Document section:
Content starts

OSS Social Graph Builder: map how your engineering team actually collaborates

Brandon Waselnuk·April 17, 2026

OSS Social Graph Builder: map how your engineering team actually collaborates

We're open-sourcing Social Graph Builder: a CLI tool that builds a weighted collaboration graph from your GitHub PR history. Point it at a repo, and it maps who reviews whose code, detects teams from review patterns, identifies domain experts for every code area, and flags knowledge silos. Then it renders an interactive visualization you can open in a browser.

We built this at Unblocked as a component in our context engine and we think you will find it fun and useful in your own AI engineering work.

Problem: you don't know who knows what#

Somewhere in your org, there's a directory that one person has touched for the last eight months. Nobody decided it would be that way. It just happened. The bus factor is 1, and you won't find out until that person takes PTO during an incident.

Org charts tell you reporting lines. They don't tell you that two engineers on different teams review each other's PRs every week, or that the "backend team" is actually three clusters that barely overlap, or that your most critical service has a single expert who's been quietly accumulating ownership since 2024.

This information exists. It's in your PR history, your review threads, your git log. But nobody looks at it systematically, because assembling it by hand is tedious and the picture goes stale the moment you finish drawing it.

Content ends

Assigned task:
Using the article on Social Graph Builder, answer the following briefly:
(a) From what source does the tool build its weighted collaboration graph?
(b) At which company was the tool built as a component of a context engine?
(c) What do org charts tell you, according to the article?

Available data:
Content starts

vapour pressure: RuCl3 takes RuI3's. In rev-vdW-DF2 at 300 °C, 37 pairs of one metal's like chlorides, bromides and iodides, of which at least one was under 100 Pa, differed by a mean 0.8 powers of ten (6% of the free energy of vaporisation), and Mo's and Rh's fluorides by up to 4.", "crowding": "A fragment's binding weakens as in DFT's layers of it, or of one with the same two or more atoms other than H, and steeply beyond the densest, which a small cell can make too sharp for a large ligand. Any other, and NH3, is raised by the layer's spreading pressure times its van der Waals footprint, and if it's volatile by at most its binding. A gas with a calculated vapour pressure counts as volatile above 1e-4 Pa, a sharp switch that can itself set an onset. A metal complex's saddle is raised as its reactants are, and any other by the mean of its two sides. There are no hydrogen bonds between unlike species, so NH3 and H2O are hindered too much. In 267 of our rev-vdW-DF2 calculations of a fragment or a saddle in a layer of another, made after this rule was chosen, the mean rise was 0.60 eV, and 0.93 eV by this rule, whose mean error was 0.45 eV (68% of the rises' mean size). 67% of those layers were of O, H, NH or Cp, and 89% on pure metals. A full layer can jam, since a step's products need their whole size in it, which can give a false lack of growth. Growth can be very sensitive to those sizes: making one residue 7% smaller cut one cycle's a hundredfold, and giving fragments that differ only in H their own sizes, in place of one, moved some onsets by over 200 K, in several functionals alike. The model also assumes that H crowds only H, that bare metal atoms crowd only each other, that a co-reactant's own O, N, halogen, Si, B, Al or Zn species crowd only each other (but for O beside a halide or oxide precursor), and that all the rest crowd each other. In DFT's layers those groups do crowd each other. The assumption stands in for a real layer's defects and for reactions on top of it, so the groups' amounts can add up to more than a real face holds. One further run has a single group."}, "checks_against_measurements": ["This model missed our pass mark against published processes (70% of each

Content ends
Content starts

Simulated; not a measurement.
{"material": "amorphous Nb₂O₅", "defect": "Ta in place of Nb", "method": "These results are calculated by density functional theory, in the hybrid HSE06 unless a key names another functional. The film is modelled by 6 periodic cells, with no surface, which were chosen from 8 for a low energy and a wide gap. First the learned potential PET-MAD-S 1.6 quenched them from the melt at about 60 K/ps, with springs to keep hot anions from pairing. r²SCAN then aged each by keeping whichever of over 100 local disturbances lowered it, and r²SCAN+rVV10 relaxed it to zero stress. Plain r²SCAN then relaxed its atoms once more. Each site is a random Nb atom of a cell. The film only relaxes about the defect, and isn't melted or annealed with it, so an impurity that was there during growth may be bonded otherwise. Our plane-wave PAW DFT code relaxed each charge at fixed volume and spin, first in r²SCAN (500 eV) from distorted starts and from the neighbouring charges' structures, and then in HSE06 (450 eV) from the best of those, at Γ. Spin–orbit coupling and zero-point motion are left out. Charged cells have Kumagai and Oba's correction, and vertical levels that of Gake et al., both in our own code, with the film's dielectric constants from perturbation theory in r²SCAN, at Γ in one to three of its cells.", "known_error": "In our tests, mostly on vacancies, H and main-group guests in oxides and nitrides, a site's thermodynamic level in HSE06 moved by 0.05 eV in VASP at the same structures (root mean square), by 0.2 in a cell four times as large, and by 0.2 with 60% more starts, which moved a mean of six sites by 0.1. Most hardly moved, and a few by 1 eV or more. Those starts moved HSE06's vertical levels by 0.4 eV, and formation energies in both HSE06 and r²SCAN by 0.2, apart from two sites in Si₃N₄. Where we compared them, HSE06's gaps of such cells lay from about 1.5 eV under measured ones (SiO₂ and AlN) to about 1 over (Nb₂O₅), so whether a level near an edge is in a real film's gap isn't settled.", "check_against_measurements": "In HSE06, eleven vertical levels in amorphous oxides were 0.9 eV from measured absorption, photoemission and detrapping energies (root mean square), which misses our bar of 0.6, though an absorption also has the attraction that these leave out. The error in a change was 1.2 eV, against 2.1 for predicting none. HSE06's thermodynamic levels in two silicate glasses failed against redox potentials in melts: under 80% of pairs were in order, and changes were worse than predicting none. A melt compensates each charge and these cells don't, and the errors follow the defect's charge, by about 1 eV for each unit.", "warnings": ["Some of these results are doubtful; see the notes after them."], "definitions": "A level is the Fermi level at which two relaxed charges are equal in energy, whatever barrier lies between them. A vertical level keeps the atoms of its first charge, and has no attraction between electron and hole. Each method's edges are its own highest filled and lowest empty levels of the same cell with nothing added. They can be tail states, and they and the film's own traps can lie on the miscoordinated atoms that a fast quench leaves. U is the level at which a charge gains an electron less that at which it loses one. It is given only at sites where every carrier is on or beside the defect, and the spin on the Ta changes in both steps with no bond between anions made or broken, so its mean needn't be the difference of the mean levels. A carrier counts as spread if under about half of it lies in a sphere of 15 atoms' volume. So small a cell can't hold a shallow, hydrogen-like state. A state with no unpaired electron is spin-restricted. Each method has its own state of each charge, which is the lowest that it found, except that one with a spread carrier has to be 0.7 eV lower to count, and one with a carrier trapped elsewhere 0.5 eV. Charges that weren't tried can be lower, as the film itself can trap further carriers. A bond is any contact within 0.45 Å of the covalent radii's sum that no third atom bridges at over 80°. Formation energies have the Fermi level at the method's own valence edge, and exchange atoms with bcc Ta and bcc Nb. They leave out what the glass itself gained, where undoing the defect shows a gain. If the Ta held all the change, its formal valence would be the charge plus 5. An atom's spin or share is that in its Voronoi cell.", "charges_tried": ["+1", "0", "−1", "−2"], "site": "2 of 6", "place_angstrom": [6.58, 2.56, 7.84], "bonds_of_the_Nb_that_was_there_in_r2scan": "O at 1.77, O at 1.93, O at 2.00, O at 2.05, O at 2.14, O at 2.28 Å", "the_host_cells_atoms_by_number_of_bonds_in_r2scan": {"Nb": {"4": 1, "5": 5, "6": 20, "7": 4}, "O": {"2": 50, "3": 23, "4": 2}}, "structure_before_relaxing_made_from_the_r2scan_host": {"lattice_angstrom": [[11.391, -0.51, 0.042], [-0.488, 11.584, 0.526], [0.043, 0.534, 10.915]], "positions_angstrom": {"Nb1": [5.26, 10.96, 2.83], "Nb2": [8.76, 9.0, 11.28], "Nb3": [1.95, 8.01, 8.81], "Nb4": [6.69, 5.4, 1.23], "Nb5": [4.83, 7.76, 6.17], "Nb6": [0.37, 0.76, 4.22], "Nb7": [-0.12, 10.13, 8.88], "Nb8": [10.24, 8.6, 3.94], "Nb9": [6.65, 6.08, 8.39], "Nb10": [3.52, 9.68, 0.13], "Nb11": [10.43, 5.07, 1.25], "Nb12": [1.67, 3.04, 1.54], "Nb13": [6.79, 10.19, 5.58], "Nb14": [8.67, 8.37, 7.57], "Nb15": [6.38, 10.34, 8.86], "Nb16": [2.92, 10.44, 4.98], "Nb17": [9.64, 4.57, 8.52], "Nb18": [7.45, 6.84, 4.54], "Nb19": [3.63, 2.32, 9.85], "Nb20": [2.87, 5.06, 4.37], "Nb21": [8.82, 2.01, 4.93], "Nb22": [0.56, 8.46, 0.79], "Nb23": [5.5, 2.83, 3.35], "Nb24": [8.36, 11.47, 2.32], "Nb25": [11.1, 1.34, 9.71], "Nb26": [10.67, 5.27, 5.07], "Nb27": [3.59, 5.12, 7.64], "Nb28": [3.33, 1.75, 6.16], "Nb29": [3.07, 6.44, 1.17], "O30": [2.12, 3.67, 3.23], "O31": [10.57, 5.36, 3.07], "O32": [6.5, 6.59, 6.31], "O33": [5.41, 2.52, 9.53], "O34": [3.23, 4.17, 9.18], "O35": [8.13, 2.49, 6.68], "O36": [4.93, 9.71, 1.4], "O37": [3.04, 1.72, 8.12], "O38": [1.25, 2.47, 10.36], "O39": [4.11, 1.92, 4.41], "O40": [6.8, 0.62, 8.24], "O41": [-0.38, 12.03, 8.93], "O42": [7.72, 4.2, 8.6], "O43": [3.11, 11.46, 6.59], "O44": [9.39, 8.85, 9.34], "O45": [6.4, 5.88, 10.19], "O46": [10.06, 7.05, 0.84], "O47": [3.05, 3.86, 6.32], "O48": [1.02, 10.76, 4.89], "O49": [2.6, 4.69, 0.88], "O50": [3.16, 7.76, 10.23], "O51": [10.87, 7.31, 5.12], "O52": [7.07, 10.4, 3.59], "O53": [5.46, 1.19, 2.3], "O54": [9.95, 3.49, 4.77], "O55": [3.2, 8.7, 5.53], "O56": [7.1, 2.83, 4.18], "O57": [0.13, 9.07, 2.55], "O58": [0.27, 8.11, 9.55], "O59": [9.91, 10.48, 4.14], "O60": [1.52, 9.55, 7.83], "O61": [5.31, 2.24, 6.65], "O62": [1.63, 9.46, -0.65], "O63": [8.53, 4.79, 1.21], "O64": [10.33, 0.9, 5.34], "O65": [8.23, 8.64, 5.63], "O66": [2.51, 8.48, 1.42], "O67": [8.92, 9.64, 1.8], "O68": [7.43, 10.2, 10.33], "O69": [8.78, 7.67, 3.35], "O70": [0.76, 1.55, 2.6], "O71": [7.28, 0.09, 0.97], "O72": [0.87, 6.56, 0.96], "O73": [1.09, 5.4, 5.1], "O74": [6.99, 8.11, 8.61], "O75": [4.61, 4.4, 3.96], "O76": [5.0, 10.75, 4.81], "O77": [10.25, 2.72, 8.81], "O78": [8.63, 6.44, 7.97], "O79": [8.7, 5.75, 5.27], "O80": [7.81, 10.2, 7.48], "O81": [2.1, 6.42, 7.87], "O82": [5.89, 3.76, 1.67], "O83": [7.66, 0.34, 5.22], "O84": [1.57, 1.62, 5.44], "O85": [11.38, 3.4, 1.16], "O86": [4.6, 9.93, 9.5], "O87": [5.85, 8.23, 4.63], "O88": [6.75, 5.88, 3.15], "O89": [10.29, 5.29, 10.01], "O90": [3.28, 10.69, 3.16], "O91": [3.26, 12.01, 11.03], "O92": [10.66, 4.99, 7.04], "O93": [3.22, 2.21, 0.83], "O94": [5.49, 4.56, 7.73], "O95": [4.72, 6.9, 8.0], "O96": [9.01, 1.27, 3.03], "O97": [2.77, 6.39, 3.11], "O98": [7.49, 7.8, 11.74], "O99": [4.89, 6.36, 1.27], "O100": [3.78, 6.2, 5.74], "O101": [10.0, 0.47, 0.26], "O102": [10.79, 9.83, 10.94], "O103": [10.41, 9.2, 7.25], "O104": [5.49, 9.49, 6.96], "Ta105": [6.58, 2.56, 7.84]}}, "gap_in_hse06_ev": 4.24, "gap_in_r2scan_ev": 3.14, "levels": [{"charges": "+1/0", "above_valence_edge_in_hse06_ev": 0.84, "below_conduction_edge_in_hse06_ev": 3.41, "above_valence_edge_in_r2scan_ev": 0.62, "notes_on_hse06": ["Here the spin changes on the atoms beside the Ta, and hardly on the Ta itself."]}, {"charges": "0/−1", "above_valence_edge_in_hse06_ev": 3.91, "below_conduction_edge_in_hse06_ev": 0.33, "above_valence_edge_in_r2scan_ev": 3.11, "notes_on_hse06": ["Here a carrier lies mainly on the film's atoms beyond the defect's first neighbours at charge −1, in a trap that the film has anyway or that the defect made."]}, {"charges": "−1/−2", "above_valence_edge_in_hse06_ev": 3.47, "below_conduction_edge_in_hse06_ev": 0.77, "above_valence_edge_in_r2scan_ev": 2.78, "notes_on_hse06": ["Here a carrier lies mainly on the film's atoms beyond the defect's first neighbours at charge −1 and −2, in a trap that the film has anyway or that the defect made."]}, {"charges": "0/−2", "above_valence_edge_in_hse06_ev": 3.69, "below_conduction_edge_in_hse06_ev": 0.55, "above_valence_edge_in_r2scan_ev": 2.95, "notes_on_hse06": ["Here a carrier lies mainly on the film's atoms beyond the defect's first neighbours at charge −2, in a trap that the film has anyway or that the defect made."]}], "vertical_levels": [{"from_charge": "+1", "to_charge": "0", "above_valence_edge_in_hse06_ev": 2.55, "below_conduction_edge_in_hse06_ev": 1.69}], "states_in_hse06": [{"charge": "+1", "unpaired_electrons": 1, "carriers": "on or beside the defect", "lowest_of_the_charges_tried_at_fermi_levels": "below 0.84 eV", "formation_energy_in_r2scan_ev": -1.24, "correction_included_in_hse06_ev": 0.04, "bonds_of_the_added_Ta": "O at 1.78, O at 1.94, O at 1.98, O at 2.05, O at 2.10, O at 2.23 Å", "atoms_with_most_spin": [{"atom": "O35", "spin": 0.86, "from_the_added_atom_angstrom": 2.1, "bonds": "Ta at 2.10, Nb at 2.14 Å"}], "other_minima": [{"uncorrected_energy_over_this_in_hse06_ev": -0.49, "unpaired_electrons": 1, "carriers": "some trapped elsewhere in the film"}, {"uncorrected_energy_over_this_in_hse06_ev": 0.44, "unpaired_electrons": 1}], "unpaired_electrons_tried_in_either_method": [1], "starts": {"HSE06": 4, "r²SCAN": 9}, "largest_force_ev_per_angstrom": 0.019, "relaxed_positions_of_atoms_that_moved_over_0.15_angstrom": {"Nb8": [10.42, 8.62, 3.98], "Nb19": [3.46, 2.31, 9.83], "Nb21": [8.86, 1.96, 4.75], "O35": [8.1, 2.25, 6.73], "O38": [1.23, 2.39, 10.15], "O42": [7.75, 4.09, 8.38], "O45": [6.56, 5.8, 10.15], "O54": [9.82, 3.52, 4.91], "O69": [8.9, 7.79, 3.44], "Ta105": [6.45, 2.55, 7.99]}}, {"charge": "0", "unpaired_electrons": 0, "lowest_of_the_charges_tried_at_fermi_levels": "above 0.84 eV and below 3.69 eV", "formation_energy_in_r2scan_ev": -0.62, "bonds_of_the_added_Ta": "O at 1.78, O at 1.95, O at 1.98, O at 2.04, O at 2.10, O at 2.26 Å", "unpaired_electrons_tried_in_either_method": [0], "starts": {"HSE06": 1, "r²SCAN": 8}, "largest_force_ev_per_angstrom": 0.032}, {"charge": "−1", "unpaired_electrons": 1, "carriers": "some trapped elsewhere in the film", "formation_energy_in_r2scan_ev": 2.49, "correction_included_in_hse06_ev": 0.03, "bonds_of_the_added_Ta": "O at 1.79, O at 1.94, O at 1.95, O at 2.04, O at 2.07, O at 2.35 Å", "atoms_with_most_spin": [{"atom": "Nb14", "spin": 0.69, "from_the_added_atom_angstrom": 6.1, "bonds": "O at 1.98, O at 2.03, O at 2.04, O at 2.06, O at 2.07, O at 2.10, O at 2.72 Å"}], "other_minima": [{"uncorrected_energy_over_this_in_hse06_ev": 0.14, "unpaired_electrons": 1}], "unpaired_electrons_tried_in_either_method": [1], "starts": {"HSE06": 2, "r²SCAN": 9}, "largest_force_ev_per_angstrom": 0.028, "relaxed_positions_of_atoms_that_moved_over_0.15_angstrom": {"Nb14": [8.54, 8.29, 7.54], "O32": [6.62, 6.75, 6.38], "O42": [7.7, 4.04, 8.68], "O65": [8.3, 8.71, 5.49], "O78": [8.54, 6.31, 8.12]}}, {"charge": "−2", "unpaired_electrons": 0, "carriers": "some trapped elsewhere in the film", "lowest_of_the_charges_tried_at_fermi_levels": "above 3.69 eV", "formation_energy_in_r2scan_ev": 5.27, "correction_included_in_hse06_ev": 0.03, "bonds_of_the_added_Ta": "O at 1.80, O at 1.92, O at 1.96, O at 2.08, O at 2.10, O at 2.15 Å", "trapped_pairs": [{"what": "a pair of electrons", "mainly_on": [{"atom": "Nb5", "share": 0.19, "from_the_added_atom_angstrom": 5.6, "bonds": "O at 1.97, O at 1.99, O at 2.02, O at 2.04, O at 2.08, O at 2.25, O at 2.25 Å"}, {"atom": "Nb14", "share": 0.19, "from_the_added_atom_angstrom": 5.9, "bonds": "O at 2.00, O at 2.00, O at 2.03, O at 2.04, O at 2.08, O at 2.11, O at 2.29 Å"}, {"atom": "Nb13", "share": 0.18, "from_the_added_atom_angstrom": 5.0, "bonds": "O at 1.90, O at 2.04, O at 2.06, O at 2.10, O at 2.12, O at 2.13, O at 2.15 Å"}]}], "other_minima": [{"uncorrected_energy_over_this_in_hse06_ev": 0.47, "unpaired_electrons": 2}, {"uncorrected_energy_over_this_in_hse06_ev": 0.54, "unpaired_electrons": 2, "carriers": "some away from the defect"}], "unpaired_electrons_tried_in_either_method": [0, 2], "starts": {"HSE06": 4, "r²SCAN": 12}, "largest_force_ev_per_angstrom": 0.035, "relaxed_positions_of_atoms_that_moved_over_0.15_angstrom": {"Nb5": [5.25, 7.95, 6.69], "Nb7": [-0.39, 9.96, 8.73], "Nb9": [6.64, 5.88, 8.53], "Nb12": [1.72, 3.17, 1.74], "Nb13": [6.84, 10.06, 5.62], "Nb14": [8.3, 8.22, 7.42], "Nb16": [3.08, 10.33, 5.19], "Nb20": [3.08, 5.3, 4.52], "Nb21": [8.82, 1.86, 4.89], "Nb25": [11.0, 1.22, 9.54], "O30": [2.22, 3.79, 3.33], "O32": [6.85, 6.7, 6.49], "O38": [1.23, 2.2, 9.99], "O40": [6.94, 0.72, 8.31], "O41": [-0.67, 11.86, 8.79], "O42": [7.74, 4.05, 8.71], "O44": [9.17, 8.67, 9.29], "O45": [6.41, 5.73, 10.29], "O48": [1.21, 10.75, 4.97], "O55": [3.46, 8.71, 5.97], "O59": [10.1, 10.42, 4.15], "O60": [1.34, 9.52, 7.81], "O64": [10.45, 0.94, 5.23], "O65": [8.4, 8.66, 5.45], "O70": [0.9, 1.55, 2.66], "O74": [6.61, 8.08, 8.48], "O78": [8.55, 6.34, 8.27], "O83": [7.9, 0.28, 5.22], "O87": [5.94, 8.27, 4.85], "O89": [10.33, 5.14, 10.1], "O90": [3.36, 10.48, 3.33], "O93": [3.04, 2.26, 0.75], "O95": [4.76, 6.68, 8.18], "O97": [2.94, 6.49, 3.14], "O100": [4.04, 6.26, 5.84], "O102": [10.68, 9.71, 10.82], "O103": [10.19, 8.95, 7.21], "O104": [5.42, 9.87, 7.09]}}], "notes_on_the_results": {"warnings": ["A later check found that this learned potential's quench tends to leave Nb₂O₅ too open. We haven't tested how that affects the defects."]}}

Content ends
Content starts

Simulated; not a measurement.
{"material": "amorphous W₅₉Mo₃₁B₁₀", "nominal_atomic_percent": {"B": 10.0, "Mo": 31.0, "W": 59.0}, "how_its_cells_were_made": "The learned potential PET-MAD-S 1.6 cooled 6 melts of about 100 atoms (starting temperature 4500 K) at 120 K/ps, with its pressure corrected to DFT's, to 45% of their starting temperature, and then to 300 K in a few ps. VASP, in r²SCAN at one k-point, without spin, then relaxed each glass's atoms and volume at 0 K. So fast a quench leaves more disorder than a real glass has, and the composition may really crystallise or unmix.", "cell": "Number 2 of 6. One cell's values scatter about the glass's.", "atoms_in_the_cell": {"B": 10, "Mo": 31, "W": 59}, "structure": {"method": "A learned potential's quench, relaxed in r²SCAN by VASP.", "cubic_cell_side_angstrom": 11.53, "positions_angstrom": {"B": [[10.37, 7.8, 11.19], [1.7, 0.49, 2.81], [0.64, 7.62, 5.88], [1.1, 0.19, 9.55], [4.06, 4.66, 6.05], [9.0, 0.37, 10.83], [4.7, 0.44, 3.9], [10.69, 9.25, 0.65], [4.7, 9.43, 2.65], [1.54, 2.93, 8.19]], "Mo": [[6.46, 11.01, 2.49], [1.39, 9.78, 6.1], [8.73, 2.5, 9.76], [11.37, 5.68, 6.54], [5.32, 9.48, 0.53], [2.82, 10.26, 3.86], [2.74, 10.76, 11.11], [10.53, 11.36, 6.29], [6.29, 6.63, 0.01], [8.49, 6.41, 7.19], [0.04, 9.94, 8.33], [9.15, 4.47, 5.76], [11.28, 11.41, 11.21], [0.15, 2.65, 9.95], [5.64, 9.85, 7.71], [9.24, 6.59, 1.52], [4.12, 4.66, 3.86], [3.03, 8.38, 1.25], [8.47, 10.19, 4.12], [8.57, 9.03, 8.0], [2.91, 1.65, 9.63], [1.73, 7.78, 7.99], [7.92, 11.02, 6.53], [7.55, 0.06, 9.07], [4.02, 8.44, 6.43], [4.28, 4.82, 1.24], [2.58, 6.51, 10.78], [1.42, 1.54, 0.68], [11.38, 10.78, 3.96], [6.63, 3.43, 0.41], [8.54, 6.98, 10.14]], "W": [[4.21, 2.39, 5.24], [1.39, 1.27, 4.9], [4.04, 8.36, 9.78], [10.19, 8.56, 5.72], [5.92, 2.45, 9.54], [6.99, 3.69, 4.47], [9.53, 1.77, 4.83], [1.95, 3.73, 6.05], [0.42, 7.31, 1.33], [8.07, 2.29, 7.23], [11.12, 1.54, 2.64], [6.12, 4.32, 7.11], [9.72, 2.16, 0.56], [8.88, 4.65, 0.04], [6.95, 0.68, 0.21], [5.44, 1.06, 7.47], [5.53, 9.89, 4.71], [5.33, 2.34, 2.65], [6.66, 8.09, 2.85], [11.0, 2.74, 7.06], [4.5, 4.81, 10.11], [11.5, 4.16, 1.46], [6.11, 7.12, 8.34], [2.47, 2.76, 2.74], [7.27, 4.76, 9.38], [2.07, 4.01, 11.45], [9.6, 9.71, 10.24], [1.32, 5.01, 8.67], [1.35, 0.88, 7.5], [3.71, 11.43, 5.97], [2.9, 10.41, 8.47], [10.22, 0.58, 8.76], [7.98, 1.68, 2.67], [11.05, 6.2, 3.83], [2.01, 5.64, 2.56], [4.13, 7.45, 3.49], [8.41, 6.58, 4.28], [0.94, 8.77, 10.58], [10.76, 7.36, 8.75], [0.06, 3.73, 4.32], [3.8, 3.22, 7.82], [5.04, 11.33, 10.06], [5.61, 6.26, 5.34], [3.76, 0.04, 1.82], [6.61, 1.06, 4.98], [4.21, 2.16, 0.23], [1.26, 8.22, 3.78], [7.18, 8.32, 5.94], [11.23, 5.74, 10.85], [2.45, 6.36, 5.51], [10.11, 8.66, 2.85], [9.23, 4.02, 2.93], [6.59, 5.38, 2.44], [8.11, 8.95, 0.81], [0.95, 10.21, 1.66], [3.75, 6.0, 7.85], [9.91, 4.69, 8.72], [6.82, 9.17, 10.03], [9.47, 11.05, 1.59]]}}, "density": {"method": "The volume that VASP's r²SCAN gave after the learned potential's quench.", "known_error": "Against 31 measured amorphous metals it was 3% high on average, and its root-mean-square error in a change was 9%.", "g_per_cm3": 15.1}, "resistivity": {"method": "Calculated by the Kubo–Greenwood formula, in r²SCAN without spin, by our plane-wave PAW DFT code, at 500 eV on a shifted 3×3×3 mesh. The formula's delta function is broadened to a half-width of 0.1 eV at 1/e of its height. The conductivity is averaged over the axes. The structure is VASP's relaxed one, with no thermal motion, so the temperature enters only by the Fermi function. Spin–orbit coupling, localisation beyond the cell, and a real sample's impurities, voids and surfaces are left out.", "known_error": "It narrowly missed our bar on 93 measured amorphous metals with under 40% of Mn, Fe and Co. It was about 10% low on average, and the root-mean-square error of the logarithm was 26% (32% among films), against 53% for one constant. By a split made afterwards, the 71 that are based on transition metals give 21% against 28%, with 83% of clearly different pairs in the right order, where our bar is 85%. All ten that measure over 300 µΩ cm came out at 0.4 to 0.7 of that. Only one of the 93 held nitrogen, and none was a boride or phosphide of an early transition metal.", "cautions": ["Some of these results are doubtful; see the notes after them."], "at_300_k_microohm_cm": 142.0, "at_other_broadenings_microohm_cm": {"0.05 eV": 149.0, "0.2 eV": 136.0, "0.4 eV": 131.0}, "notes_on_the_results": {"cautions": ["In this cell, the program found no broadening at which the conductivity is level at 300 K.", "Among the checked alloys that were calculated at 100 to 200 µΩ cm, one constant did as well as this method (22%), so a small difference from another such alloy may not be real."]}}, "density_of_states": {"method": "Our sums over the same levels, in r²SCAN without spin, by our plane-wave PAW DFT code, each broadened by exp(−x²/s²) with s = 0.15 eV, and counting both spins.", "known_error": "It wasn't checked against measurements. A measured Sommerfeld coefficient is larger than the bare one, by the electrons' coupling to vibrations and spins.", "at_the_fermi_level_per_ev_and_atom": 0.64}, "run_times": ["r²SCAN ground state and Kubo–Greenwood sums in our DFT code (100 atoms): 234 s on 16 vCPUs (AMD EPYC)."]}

Content ends

Response to the task:
(a) Your GitHub PR history.
(b) Unblocked.
(c) Reporting lines.